Start of Text block

Every new ship now seems to have a glass walkway. Here you can stare down at the rear bar ( Spanish Steps) on deck 6 from the heights of deck 18.

Tomorrow will be a full sea day as we head from Mallorca towards Italy and Rome; already news is starting to filter through that this may not quite be as straightforward as it sounds. There has been  nothing official announced yet, but it doesnt take more than a few glances at the internet to realise Italy looks like it may be preparing to lockdown more than the Lombardy region.

Day 3 At sea

Sea days, calm waters, good books and quiet spaces (and great great great coffee) - paradise on the ocean waves. In case you're interested its Peter Swanson's latest (as the latest Elizabeth George is bigger and probably weighs in at more than the Bible).

Its another nice warm relaxing day where its rather easy to forget the drama and chaos that is slowly unraveling around the world. Its possible some of that is down to the fact that this is one of the most clean and hygienic environments I have ever set foot on so we feel wonderfully looked after and safe.

By mid afternoon we get the full details of what the current plan is regarding the  Italian ports. The plan is  we will be visiting each port on schedule but only to disembark those passengers who have reached their final destination. We will each receive immediate compensation for every port missed in the form of onboard credit which will be refunded in cash at the end if unspent. Luckily we have actually done this route before on the Diadema and have visited Rome and Italy in general  many times before; and I'm sure we'll be back many more times in the future. To be honest I think its what most people were expecting as things are  now changing in Europe on a daily basis.

End of Text block

> **Directions**:
Does the cruise diary agree with each of these statements? For each one, answer yes or no and quote the words that decide it.
1. The rear bar seen from the heights of deck 18 is on deck 6.
2. The details of the plan for the Italian ports arrive early in the morning.
3. Onboard credit that is not spent will be refunded in cash.

Start of Raw data

First-principles data

Q: What does PBEsol+D3 give for the potassium lithium arsenide KLi$_2$As (Pmmn, orthorhombic)?
A: The formation energy per atom is -0.65 eV atom⁻¹.

Q: What does DFT (r2SCAN) give for the titanium bismuth selenide TiBiSe$_2$ (P$\bar{6}$m2, hexagonal)?
A: The formation energy per atom is -0.89 eV atom⁻¹.

Q: What does TM give for the hafnium titanium silicide HfTiSi (P4/nmm, tetragonal)?
A: The formation energy per atom is -0.83 eV atom⁻¹.

Q: What does DFT (PBEsol) give for SbNbO$_4$ (I4$_1$/a, tetragonal)?
A: The formation energy per atom is -2.06 eV atom⁻¹.

Task: estimate the r²SCAN+D3(BJ) result for CsZn₂BO₃Cl₂ (No. 155).
Answer: formation energy per atom -2.05 eV atom⁻¹

Task: estimate the PET-MAD-S 1.6 (machine-learned potential) result for CsRbLi$_2$HfSe$_4$ (P2, monoclinic).
Answer: formation energy per atom -1.53 eV atom⁻¹

Q: What does MACE-MPA-0+D3(BJ) (machine-learned potential) give for ScYTa2O8 (P2)?
A: The formation energy per atom is -3.43 eV atom⁻¹.

Q: What does hybrid DFT (HSE06) give for the bismuth tin arsenide Bi$_2$Sn$_3$As$_6$ (R3m, rhombohedral)?
A: The formation energy per atom is 0.01 eV atom⁻¹.

Q: What does r²SCAN+SOC give for Ga$_4$SeTe$_5$ (R$\bar{3}$m, rhombohedral) (remark: doubtful: it includes the strain energy of another functional's geometry)?
A: The formation energy per atom is -0.23 eV atom⁻¹.

Q: What does PET-OMAD-S (machine-learned potential) give for the calcium magnesium selenide CaMgSe$_2$ (R$\bar{3}$m, rhombohedral)?
A: The formation energy per atom is -1.65 eV atom⁻¹.

Q: What does DFT (PBEsol) give for Zn$_5$S$_2$SeTe$_2$ (R3m, rhombohedral)?
A: The formation energy per atom is -0.57 eV atom⁻¹.

Task: estimate the DFT-LDA result for Hf2WCu (P4/mmm).
Answer: formation energy per atom -0.06 eV atom⁻¹

Task: estimate the hybrid DFT (HSE06) result for the W-Nb-Mo compound WNb$_2$Mo$_3$ (P4/mmm, tetragonal) (remark: doubtful: it includes the strain energy of another functional's geometry).
Answer: formation energy per atom -0.12 eV atom⁻¹

Task: estimate the DFT (PBEsol) result for the tantalum platinum silicide TaPt$_6$Si$_4$ (P$\bar{6}$m2, hexagonal).
Answer: formation energy per atom -0.58 eV atom⁻¹

Task: estimate the r²SCAN-L result for Sc2RhAu (P4/mmm).
Answer: formation energy per atom -0.87 eV atom⁻¹

Q: What does r²SCAN+rVV10 give for the titanium zirconium lead selenide TiZrPbSe$_6$ (R3, rhombohedral)?
A: The formation energy per atom is -0.95 eV atom⁻¹.

Q: What does RPA@r²SCAN give for KGaH$_4$ (potassium gallium hydride) (F$\bar{4}$3m, cubic)?
A: The formation energy per atom is -0.19 eV atom⁻¹.

Q: What does PET-OMat-S (machine-learned potential) give for Cu$_2$GaAlSe$_2$S$_2$ (P1, triclinic)?
A: The formation energy per atom is -0.62 eV atom⁻¹.

Task: estimate the PET-MAD-S 1.6 (machine-learned potential) result for the Hf-Ta-W-Mo compound HfTaWMo (Pmmm, orthorhombic).
Answer: formation energy per atom -0.02 eV atom⁻¹

Q: What does DFT (r2SCAN) give for the palladium silver gold oxide Pd$_3$AgAu$_2$O$_6$ (P2/m, monoclinic)?
A: The formation energy per atom is -0.34 eV atom⁻¹.

Q: What does PET-OMat-S (machine-learned potential) give for AuTi₃N (Pm-3m, No. 221)?
A: The formation energy per atom is -1.07 eV atom⁻¹.

Q: What does DFT (r2SCAN) give for Cd$_6$TeS$_5$ (P1, triclinic)?
A: The formation energy per atom is -0.67 eV atom⁻¹.

Q: What does PET-OMat-S (machine-learned potential) give for the Au-Cu-Co-Sn compound AuCuCoSn (P3m1, trigonal)?
A: The formation energy per atom is 0.15 eV atom⁻¹.

Task: estimate the mBEEF result for Al$_2$NP (P3m1, trigonal).
Answer: formation energy per atom -0.85 eV atom⁻¹

Q: What does RPA@r²SCAN give for the calcium scandium copper germanide CaScCu$_2$Ge$_2$ (P$\bar{3}$m1, trigonal)?
A: The formation energy per atom is -0.57 eV atom⁻¹.

Q: What does DFT (r2SCAN) give for the palladium zinc phosphide Pd$_5$ZnP (P4/mmm, tetragonal)?
A: The formation energy per atom is -0.52 eV atom⁻¹.

Q: What does PET-MAD-S 1.6 (machine-learned potential) give for the lanthanum zinc aluminum germanide LaZn$_2$AlGe (Imm2, orthorhombic)?
A: The formation energy per atom is -0.55 eV atom⁻¹.

Q: What does PET-MAD-S 1.6 (machine-learned potential) give for the palladium indium selenide Pd$_5$InSe (P4/mmm, tetragonal)?
A: The formation energy per atom is -0.42 eV atom⁻¹.

Task: estimate the BEEF-vdW result for HgAlSI (P3m1).
Answer: formation energy per atom -0.69 eV atom⁻¹

Q: What does DFT (r2SCAN) give for CaBiPO$_6$ (P312, trigonal)?
A: The formation energy per atom is -1.92 eV atom⁻¹.

When Y2O3 (C) is measured, the formation enthalpy is -1905.3 kJ/mol (298 K).
Q: What does WC give for monoclinic Y2O3 (C2/m) (remark: doubtful: it includes the strain energy of another functional's geometry)?
A: The formation energy per atom is -3.82 eV atom⁻¹.

Task: estimate the r²SCAN+SOC result for CdMgSSe (R3m, rhombohedral).
Answer: formation energy per atom -1.17 eV atom⁻¹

End of Raw data

> **Task solution**:
1. Yes: "you can stare down at the rear bar ( Spanish Steps) on deck 6 from the heights of deck 18"
2. No: "By mid afternoon we get the full details of what the current plan is"
3. Yes: "onboard credit which will be refunded in cash at the end if unspent"